Senator Cotton makes several crucial points in the video at the adjacent post. They are to some extent stated and elaborated by Israeli historian Gadi Taub in the December 7 Tablet column “Antony Blinken Is Hardly the Next Kissinger.” While the headline understates matters considerably, the text does not:

If Kissinger’s policy loosened the noose around Israel’s neck, Blinken’s policy of appeasement will only tighten it. Restraining Israel would save Iran’s proxies from defeat and strengthen the Islamic Republic’s position. And if Tehran is playing Cairo’s former role in this drama, then China and Russia are playing the role of the Soviets. By empowering the Iranians, Blinken’s policy will inevitably also further the penetration of the region by Iran’s patrons, the Russians and the Chinese, at America’s expense. Kissinger’s policy was focused on pushing America’s great power rivals out. American policy today is inviting them in.

Far from being a new Kissinger, Blinken is more like a new Neville Chamberlain with an iPad instead of an umbrella. The former British Prime Minister’s policy of appeasement toward German aggression in 1930s set the stage for World War II. The current misguided American policy of “realignment” with Iran, as Michael Doran and Tony Badran have called it, is what set the stage for the Hamas attack, and is likely to lead to larger disruptions of the regional and international order.

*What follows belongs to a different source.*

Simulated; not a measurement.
{"formula": "NbVO4", "space_group": "C2", "property": "relaxed structure and formation energy", "method": {"name": "r²SCAN+U (U = 1 eV on V)", "program": "dft", "known_error": "On oxides and halides with a U in our tests, it missed measured formation enthalpies by 0.03 eV per atom and volumes by 1% on average. Its competing phases and elements may have used one too. Put on one zero, their energies agreed within 0.13 meV per atom in nine of ten, but about one magnetic run in fifty ended in another state."}, "notes": ["A learned potential took the relaxation's first steps, and DFT finished it. No distortion of lower symmetry was looked for, except any that an order of spins or orbitals brings, so the crystal may be unstable against one.", "The hull is built from a list of measured and predicted phases of these elements, in the same method. Most of those were relaxed by a learned potential and then loosely by DFT, which in a few left the potential's cell as it was.", "The energies of the metals with a U, and of O₂, F₂ and Cl₂, each have a shift that is fitted to measured formation enthalpies.", "A label such as O1 counts that element's sites, in the structure's order.", "The formation energy is relative to bcc Nb, V's fitted energy and O₂'s fitted energy.", "In our tests on oxides, the gap in r²SCAN with a U missed measured ones by 0.5 eV on average, and was about as often too wide as too narrow.", "r²SCAN+U can choose the wrong magnetic order, or give one to a crystal that really has none."], "caution": "Some of these results are doubtful; see the notes after them.", "values": {"formation_energy_eV_per_atom": -2.772, "energy_above_hull_meV_per_atom": 62, "band_gap_eV": 0.11, "gap_is_direct": false, "least_direct_gap_eV": 0.16, "density_g_per_cm3": 4.7, "volume_Å3_per_atom": 12.23, "magnetic_order": "ferromagnetic", "kind_of_order_is_decided_in_this_method": true, "net_moment_μB_per_formula_unit": 2.0, "dimensions_of_bonding": 3, "is_polar": true, "nearest_neighbours_Å": {"Nb–O": 1.93, "V–O": 1.97}, "neighbours": {"Nb": "6 O (2 at 1.93, 2 at 1.99 and 2 at 2.03 Å) [NbO₆ octahedron, angles 79 to 101°]", "V": "6 O (2 at 1.97, 2 at 2.02 and 2 at 2.08 Å)", "O1": "2 V at 1.97 and 2.02 Å and 1 Nb at 1.99 Å", "O2": "2 Nb at 1.93 and 2.03 Å and 1 V at 2.08 Å"}, "shortest_distances_of_other_pairs_Å": {"Nb–V": 3.07, "Nb–Nb": 3.9, "V–V": 3.9}, "lowest_mixture_of_other_formulas": [{"formula": "Nb2O5", "space_group": "C2/c", "share_of_atoms": 0.583, "formation_energy_eV_per_atom": -2.995, "structure_is_from": "the Materials Project"}, {"formula": "V2O3", "space_group": "C2/c", "share_of_atoms": 0.417, "formation_energy_eV_per_atom": -2.517, "structure_is_from": "the Materials Project"}], "energy_above_that_mixture_meV_per_atom": 23}, "structure": {"cell": {"a": 5.52, "b": 5.501, "c": 5.537, "beta": 119.15}, "sites": [["Nb", "2a", 0, 0, 0], ["V", "2b", 0, 0.2732, 0.5], ["O", "4c", 0.201, 0.0113, 0.4116], ["O", "4c", 0.2107, 0.2679, 0.9296]], "relaxed_in": "r²SCAN+U (U = 1 eV on V)", "before_relaxation": {"source": "a calculated one from the Materials Project", "space_group": "C2", "cell": {"a": 5.607, "b": 5.593, "c": 5.636, "beta": 119.04}, "sites": [["Nb", "2a", 0, 0, 0], ["V", "2b", 0, 0.2751, 0.5], ["O", "4c", 0.1997, 0.0155, 0.4088], ["O", "4c", 0.21, 0.2699, 0.9274]]}}, "notes_on_the_results": {"notes": ["Through its 6 O, Nb shares edges with 4 V, and corners with 4 Nb (Nb–O–Nb 160°). Through its 6 O, V shares edges with 4 Nb, and corners with 4 V (V–O–V 155°).", "The crystal lies 62 meV per atom above another structure of this formula, one from OQMD in space group C2/m. That structure has a formation energy of −2.834 eV per atom and 12.8 Å³ per atom, and is listed with 12 atoms in its primitive cell. On its own mesh of k-points, that structure's gap is 1.5 eV in r²SCAN+U (a full calculation may find another magnetic order, and a gap that differs by about 1 eV).", "Occupations of the d shells' natural orbitals, out of 1 for each spin, with U = 1 eV on V: V, majority 0.97, 0.96, 0.28, 0.22, 0.17 and minority 0.21, 0.19, 0.10, 0.07 × 2.", "The electrons with a U may settle in several states, and this is the lowest that a search found in this cell.", "The band gap is indirect, from Γ to the zone-boundary point k = (0, 0, 0.5). Both edges of the gap belong to the majority spin. The least direct gap within one spin lies at Γ. Here k is in the reciprocal axes of the conventional cell."]}, "run_times": {"relaxation_and_ground_state": ["The learned potential PET-OMat, first guess at the structure, which DFT may not use (6 atoms): 12 s on 4 vCPUs (AMD EPYC).", "r²SCAN+U single point, 14 runs: from 8 s (6 atoms, 192 k-points, light settings) to 28 s (6 atoms, 512 k-points, spin-polarised) on 4 vCPUs (AMD EPYC), summing to 3.7 min.", "r²SCAN+U single point, 4 runs (spin-polarised, light settings): from 9 s (12 atoms, 96 k-points) to 25 s (24 atoms, 48 k-points) on 16 vCPUs (AMD EPYC), summing to 62 s.", "r²SCAN+U search for the lowest filling of the orbitals, 2 runs (6 atoms, 45 k-points, spin-polarised, light settings): 9 to 26 s each on 4 vCPUs (AMD EPYC).", "r²SCAN+U relaxation, 4 runs (spin-polarised): from 16 s (6 atoms, 512 k-points, 2 steps) to 30 s (6 atoms, 512 k-points, 9 steps) on 16 vCPUs (AMD EPYC), summing to 84 s.", "r²SCAN+U single point with band energies (6 atoms, 576 k-points, bands at 462 k-points, spin-polarised): 20 s on 16 vCPUs (AMD EPYC).", "r²SCAN+U single point with band energies (6 atoms, 576 k-points, bands at 11 k-points, spin-polarised): 29 s on 4 vCPUs (AMD EPYC).", "Together these used 64 vCPU-minutes."]}}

I pause here to emphasize this paragraph, which immediately follows the passage above:

For Israel, the danger is clear and present. It is an urgent question of national survival, which will require us to devise a new long-term strategy. Such a strategy cannot rely on the good will of the current U.S. administration, which has demonstrated it will protect its Iran policy at Israel’s expense. The short time frame and increasingly suffocating restraints that Blinken is trying to impose on Israel’s Gaza offensive reveal a serious misunderstanding of our situation, or worse, a fundamental betrayal of Israel’s vital interests.